Repeated motions follow an exacting method, yet each iteration is unique and immediate, a translation of painterly expression.
Zara Dolan is an Irish born, New Zealand artist. Her current series of work involves one-off monotype prints created on a large traditional printmaking press. Dolan’s work presents a dynamic energy - a suspended moment of lively animation. Drawing on abstract expressionist gesture, her mark making is direct and intuitive, mediated only by the application of colour and the printing process. It is Dolan’s intention, through her role as intermediary, that the emotive action achieves form and chaos realizes order during the printing process. The titles of each work encodes the process.
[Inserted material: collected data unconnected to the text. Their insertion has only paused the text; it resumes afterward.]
Relaxed structures: SnSi3Ge4

In SnSi3Ge4, every Sn atom was replaced by Zr or Pb. Each began in the structure of SnSi3Ge4, and the atoms and the lattice relaxed within its symmetry.

ZrSi3Ge4 (P3m1), unstable to distortion according to a learned potential, relaxed in PBE (Quantum ESPRESSO):
{"group": "P3m1", "cell": {"a": 3.987, "c": 13.743}, "sites": [["Ge", "1a", 0, 0, 0.3651], ["Ge", "1b", "1/3", "2/3", 0.0723], ["Ge", "1b", "1/3", "2/3", 0.8925], ["Ge", "1c", "2/3", "1/3", 0.83], ["Si", "1b", "1/3", "2/3", 0.4257], ["Si", "1b", "1/3", "2/3", 0.598], ["Si", "1c", "2/3", "1/3", 0.6516], ["Zr", "1a", 0, 0, 0.1648]]}

PbSi3Ge4 (P3m1), unstable to distortion according to a learned potential, relaxed in PBE (Quantum ESPRESSO):
{"group": "P3m1", "cell": {"a": 4.068, "c": 13.616}, "sites": [["Ge", "1a", 0, 0, 0.3686], ["Ge", "1b", "1/3", "2/3", 0.0733], ["Ge", "1b", "1/3", "2/3", 0.8921], ["Ge", "1c", "2/3", "1/3", 0.8301], ["Pb", "1a", 0, 0, 0.1647], ["Si", "1b", "1/3", "2/3", 0.424], ["Si", "1b", "1/3", "2/3", 0.5976], ["Si", "1c", "2/3", "1/3", 0.6496]]}

Relaxed structures: LaNdBiO2

In LaNdBiO2, every Nd atom was replaced by Y, Sm or Gd. Each began in the structure of LaNdBiO2, and the atoms and the lattice relaxed within its symmetry.

LaNdBiO2 (P4/mmm), spin-polarized, relaxed in PBEsol (VASP):
{"group": "P4/mmm", "cell": {"a": 3.977, "c": 13.937}, "sites": [["Bi", "1a", 0, 0, 0], ["Bi", "1d", 0.5, 0.5, 0.5], ["La", "2h", 0.5, 0.5, 0.1685], ["Nd", "2g", 0, 0, 0.3395], ["O", "4i", 0, 0.5, 0.2559]]}

LaYBiO2 (P4/mmm), relaxed in r2SCAN (VASP):
{"group": "P4/mmm", "cell": {"a": 3.965, "c": 13.904}, "sites": [["Bi", "1a", 0, 0, 0], ["Bi", "1d", 0.5, 0.5, 0.5], ["La", "2h", 0.5, 0.5, 0.169], ["O", "4i", 0, 0.5, 0.2598], ["Y", "2g", 0, 0, 0.3361]]}
Relaxed structures: Sn3Ge2S5Se5

Sheets with different numbers of layers were taken from layered Sn3Ge2S5Se5, stacked as in the bulk. Each sheet stands free in vacuum, and its atoms and in-plane lattice relaxed.

Sn3Ge2S5Se5 (Cm), relaxed in rVV10:
{"group": "Cm", "cell": {"a": 22.669, "b": 3.751, "c": 8.834, "beta": 106.01}, "sites": [["Ge", "2a", 0.0651, 0, 0.8718], ["Ge", "2a", 0.4663, 0, 0.0527], ["S", "2a", 0.0793, 0, 0.6006], ["S", "2a", 0.1797, 0.5, 0.3873], ["S", "2a", 0.2793, 0, 0.172], ["S", "2a", 0.3873, 0.5, 0.9688], ["S", "2a", 0.4858, 0, 0.7913], ["Se", "2a", 0.0492, 0, 0.1482], ["Se", "2a", 0.1481, 0.5, 0.9687], ["Se", "2a", 0.2552, 0, 0.7658], ["Se", "2a", 0.3556, 0.5, 0.5506], ["Se", "2a", 0.4546, 0, 0.3384], ["Sn", "2a", 0.1647, 0.5, 0.6751], ["Sn", "2a", 0.2652, 0, 0.4626], ["Sn", "2a", 0.3647, 0.5, 0.2461]]}

A sheet of Sn3Ge2S5Se5 (Cm), 1 layer, relaxed in r2SCAN+D3(BJ):
15
Lattice="15.8652 -0.0016 0 -0.4213 3.6335 0 0 0 16.2471" pbc="T T F"
S 4.974 2.418 6.524
S 1.892 0.219 6.638
S 8.424 0.977 6.59
S 11.474 3.172 6.696
S 14.615 1.695 6.763
Sn 4.077 0.473 7.957
Ge 0.751 1.928 8.047
Sn 7.097 2.664 8.022
Sn 10.534 1.221 8.103
Ge 13.424 3.398 8.136
Se 0.002 0 9.563
Se 6.196 0.718 9.608
Se 2.772 2.163 9.557
Se 12.673 1.469 9.656
Se 9.204 2.908 9.682

A sheet of Sn3Ge2S5Se5 (Cm), 1 layer, relaxed in rVV10:
15
Lattice="16.1721 -0.0055 0 -0.4303 3.7113 0 0 0 16.2471" pbc="T T F"
S 5.07 2.468 6.49
S 1.933 0.224 6.598
S 8.586 0.996 6.559
S 14.9 1.728 6.725
S 11.693 3.236 6.665
Sn 4.154 0.482 7.948
Ge 0.762 1.969 8.039
Sn 7.233 2.719 8.019
Sn 10.737 1.245 8.105
Ge 13.682 3.467 8.138
Se 0.002 0 9.604
Se 6.315 0.732 9.642
Se 2.829 2.209 9.592
Se 12.916 1.498 9.699
Se 9.38 2.968 9.719

A sheet of Sn3Ge2S5Se5 (Cm), 2 layers, relaxed in r2SCAN+D3(BJ):
30
Lattice="15.8718 -0.0015 0 -0.4214 3.6348 0 0 0 22.1866" pbc="T T F"
S 4.962 2.417 6.445
S 8.418 0.976 6.512
S 1.88 0.218 6.577
S 11.473 3.172 6.628
S 14.617 1.695 6.708
Sn 4.072 0.472 7.884
Sn 7.085 2.663 7.941
Sn 10.525 1.22 8.027
Ge 0.749 1.929 7.992
Ge 13.423 3.398 8.076
Se 0.002 0 9.507
Se 6.189 0.718 9.529
Se 2.777 2.164 9.49
Se 12.667 1.469 9.585
Se 9.191 2.907 9.602
S 8.241 0.955 12.63
S 14.752 1.71 12.638
S 11.324 3.155 12.567
S 2.336 0.271 12.695
S 5.072 2.43 12.726
Sn 10.416 1.208 13.986
Ge 7.082 2.663 14.02
Ge 4.305 0.499 14.102
Sn 0.995 1.957 14.123
Sn 13.437 3.4 14.08
Se 6.328 0.734 15.528
Se 3.154 2.208 15.638
Se 9.088 2.896 15.563
Se 0.106 0.012 15.718
Se 12.524 1.452 15.657

A sheet of Sn3Ge2S5Se5 (Cm), 2 layers, relaxed in rVV10:
30
Lattice="16.2265 -0.0054 0 -0.4317 3.7236 0 0 0 22.1866" pbc="T T F"
S 5.103 2.478 6.47
S 1.947 0.226 6.615
S 8.64 1.002 6.554
S 11.761 3.251 6.688
S 14.975 1.736 6.768
Sn 4.189 0.486 7.934
Sn 7.267 2.729 8.002
Sn 10.788 1.251 8.109
Ge 0.794 1.979 8.071
Ge 13.753 3.481 8.177
Se 0.044 0.005 9.64
Se 6.347 0.736 9.623
Se 2.883 2.221 9.592
Se 12.971 1.504 9.717
Se 9.413 2.978 9.713
S 8.416 0.976 12.491
S 11.562 3.227 12.472
S 2.334 0.271 12.589
S 15.054 1.746 12.561
S 5.146 2.484 12.575
Sn 10.62 1.231 13.912
Ge 7.205 2.722 13.903
Ge 4.367 0.506 13.997
Sn 13.71 3.476 14.036
Sn 0.986 2.001 14.07
Se 6.441 0.747 15.454
Se 9.251 2.959 15.512
Se 12.767 1.48 15.637
Se 3.211 2.259 15.589
Se 0.084 0.01 15.706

The process-based nature of monotype prints is central to Dolan’s practice; repeated motions follow an exacting method, yet each iteration is unique and immediate, a translation of painterly expression. Her works purposefully create an intense sensory experience through commotion and bursts of colour. Elements alternately push forward or sink back in a painterly double exposure; a confusion of foreground and middle distance, which further renders a vibrant yet unhinged atmosphere.
Similarly, Dolan’s oil paintings echo process and how form translates into movement - her textured brushwork of vibrant, lyrical colour gives a sense of dynamic energy. The gesture of Dolan’s mark-making is carefully composed, attentive to the relationships between them and to the weight of each expressive brushstroke. Inspired by the valley where she lives, this way of abstract painting is another aspect of the artist’s spirited process – the experience of being in nature and the representation of landscape.
Dolan recently completed her Masters in Fine Arts at the University of Canterbury (ILAM). She previously studied a BA (Honours) Degree in Fine Arts in Ireland. She currently lives and works in Otautahi, Christchurch.